Exercise requirements: In the entries below, count every line that has the string "relaxed", and answer with that count alone.
☆ ☆ ☆
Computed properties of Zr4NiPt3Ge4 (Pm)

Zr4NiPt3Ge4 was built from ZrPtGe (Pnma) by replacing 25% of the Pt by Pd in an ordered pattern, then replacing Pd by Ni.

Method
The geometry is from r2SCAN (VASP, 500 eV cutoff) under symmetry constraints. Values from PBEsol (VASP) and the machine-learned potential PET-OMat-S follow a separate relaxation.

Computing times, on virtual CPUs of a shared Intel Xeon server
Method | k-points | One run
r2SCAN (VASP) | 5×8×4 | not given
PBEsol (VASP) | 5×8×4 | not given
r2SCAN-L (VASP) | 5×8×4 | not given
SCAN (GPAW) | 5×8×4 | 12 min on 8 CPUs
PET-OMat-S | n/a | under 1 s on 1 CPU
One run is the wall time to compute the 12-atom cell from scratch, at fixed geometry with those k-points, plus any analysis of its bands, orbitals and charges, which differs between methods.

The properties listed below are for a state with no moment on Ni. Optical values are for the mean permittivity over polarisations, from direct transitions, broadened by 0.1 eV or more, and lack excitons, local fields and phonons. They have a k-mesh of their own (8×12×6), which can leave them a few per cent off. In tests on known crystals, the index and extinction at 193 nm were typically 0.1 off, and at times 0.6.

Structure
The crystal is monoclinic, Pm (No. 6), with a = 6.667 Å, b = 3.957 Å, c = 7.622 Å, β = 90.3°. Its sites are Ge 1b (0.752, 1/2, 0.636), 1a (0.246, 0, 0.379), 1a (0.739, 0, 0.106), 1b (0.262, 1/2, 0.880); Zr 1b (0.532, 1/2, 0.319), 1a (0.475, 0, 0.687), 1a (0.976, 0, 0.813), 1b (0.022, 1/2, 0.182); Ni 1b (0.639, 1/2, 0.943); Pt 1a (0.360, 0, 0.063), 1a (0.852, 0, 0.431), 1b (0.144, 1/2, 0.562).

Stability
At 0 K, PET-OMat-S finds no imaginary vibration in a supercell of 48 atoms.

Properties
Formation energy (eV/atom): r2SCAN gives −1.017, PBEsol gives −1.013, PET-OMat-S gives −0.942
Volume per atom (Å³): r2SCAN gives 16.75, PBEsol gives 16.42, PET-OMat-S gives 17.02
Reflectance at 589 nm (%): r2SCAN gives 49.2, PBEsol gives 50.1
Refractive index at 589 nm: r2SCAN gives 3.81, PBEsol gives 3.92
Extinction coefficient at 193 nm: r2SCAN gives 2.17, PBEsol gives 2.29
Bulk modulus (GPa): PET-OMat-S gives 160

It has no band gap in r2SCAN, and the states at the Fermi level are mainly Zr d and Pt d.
☆ ☆ ☆
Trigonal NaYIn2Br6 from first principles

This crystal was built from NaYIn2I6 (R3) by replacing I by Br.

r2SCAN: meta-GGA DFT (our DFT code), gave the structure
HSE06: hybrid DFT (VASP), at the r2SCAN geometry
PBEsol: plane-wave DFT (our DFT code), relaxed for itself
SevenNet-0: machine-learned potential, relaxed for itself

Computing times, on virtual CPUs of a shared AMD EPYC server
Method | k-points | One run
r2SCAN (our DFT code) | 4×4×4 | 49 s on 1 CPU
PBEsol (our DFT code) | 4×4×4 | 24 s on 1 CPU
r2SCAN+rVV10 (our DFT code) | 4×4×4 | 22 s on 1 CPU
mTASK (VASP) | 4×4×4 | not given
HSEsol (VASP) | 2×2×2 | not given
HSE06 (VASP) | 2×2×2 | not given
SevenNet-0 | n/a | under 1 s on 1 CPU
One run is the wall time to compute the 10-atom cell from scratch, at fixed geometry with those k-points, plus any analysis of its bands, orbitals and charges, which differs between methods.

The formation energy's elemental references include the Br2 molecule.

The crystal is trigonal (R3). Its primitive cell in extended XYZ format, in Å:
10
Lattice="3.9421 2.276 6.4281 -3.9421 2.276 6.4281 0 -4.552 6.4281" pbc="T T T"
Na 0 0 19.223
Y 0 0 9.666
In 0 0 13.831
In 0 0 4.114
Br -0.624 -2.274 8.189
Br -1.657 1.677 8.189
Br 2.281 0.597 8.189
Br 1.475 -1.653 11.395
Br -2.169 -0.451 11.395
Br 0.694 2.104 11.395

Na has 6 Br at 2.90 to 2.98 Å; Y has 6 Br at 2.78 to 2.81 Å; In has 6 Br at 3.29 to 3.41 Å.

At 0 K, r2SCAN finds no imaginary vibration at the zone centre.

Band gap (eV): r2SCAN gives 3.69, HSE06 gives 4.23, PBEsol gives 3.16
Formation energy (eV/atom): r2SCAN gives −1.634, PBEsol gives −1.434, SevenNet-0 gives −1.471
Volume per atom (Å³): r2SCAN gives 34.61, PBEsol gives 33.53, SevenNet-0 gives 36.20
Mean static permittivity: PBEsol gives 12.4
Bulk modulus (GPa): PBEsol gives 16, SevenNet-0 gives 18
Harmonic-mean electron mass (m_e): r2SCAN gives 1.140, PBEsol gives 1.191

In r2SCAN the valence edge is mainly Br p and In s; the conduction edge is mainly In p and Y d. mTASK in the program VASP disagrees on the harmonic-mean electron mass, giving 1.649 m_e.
☆ ☆ ☆
Completed exercise: 2